Installation view of Conjunctions, IK LAB Uh May. Ernesto Neto, Healing House, 2016.
“I had a revelation coming here,” says Berea. “You can explore new things without being afraid that someone is going to tell you that it’s not possible.”
As a team they troubleshoot: Construction can abruptly change direction with the weather, the addition of new programming, or a dream Roth had the night before. His unusually shaped vision in tandem with run-ins with local building codes amount to new methods of building. The ceiling construction of IK LAB, for example, in which the daylight glows through a translucent layer of fiberglass and a lattice of vines, was an invention from a previous building. When the local government placed a height restriction on his proposal for a palapa -style roof, he took the inexpensive vines he had on hand and simply made do.
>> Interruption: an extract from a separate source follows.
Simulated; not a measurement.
{"formula": "LaAgGa", "space_group": "Imm2", "property": "plasma frequency and Fermi velocity", "method": {"name": "r²SCAN", "program": "The DFT code and BoltzTraP2 26.3.1", "known_error": "In our tests on 28 metals, its plasma frequencies missed the measured ones by 13% in the median and were mostly too high, most of all in the magnets Fe and FeSn, at 1.7 and 2.6 times the measured."}, "notes": ["BoltzTraP2 interpolated the bands from 1619 irreducible k-points. The sums over the Fermi surface are at 300 K, without spin–orbit coupling. The plasma frequency is Drude's, unscreened. All electrons are taken to have one mean free path λ, which isn't calculated. Correlations that make electrons heavier are left out."], "caution": "The crystal's structure or ground state is in some doubt; see the notes after the results.", "structure": {"cell": {"a": 4.725, "b": 7.455, "c": 8.031}, "sites": [["La", "2a", 0, 0, 0], ["La", "2b", 0, 0.5, 0.0582], ["Ag", "4d", 0, 0.2178, 0.3657], ["Ga", "4d", 0, 0.3103, 0.6982]], "relaxed_in": "r²SCAN", "starting_structure": "a calculated one, made by putting other elements into a structure from the Materials Project or the Crystallography Open Database and relaxing it with the learned potential PET-OMat"}, "values": {"plasma_frequency_eV": 2.59, "rms_fermi_velocity_1e5_m_per_s": 3.67, "resistivity_times_mean_free_path_1e-16_ohm_m2": 29.6, "lowest_plasma_frequency_eV": 2.36, "highest_plasma_frequency_eV": 2.83, "resistivity_times_mean_free_path_along_best_axis_1e-16_ohm_m2": 26.0, "resistivity_times_mean_free_path_along_worst_axis_1e-16_ohm_m2": 38.1}, "ground_state": {"method": "r²SCAN", "program": "dft", "energy_above_hull_meV_per_atom": 0, "magnetic_order": "none"}, "notes_on_the_results": {"notes": ["The plasma frequency is 2.83 eV along a, 2.56 along b and 2.36 along c, with a root mean square of 2.59. On their own k-mesh, these sums have 0.45 states per eV and atom at the Fermi level.", "The resistivity times λ is 26.0 × 10⁻¹⁶ Ω m² along b, 27.3 along a and 38.1 along c, with a harmonic mean of 29.6.", "The remaining notes are on the crystal's structure and ground state.", "Learned potentials relaxed some other structures of this formula and put them higher, and DFT didn't calculate them, so one may still be lower."]}, "run_times": {"this_property": ["r²SCAN single point with band energies (6 atoms, 320 k-points, bands at 106 k-points): 16 s on 4 vCPUs (AMD EPYC).", "r²SCAN single point with band energies, 6 runs (6 atoms, 320 k-points): from 11 s (bands at 231 k-points) to 28 s (bands at 1,619 k-points) on 16 vCPUs (AMD EPYC), summing to 1.7 min.", "BoltzTraP2, band interpolation and Boltzmann transport, 4 runs (6 atoms, 5 bands): from 6 s (106 irreducible k-points) to 13 s (1,619 irreducible k-points) on 4 vCPUs (AMD EPYC), summing to 31 s.", "Together these used 31 vCPU-minutes."]}}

Roth is hoping that this alchemical process will seep into the creative residency programs he has planned. His vision is for fashion designers, artists, musicians, and chefs to live on site, cross-pollinating their disciplines with the arts and crafts school that will be open to local residents free of charge. Ideally, their workshops and craftsmen master classes would be self-sustaining through the sale of their finished products.
Azulik Uh May in the morning light.
During the next two years, Azulik Uh May will continue to spread over the 10 acres it’s sited on, with the addition of labs and studios to support the residencies. Roth says he’s also working on a solar-panel system that could be installed without cutting down any trees (at the moment, Azulik Uh May is powered by a generator) and a new type of roofing construction, since he’s gotten bored with the fiberglass.
"We have a master plan but no idea how it’s going to be,” says Berea, “whether it’s going to be very tall or very short or whether it’s going to have water.” The shape of the space has a way of revealing itself little by little, one day at a time.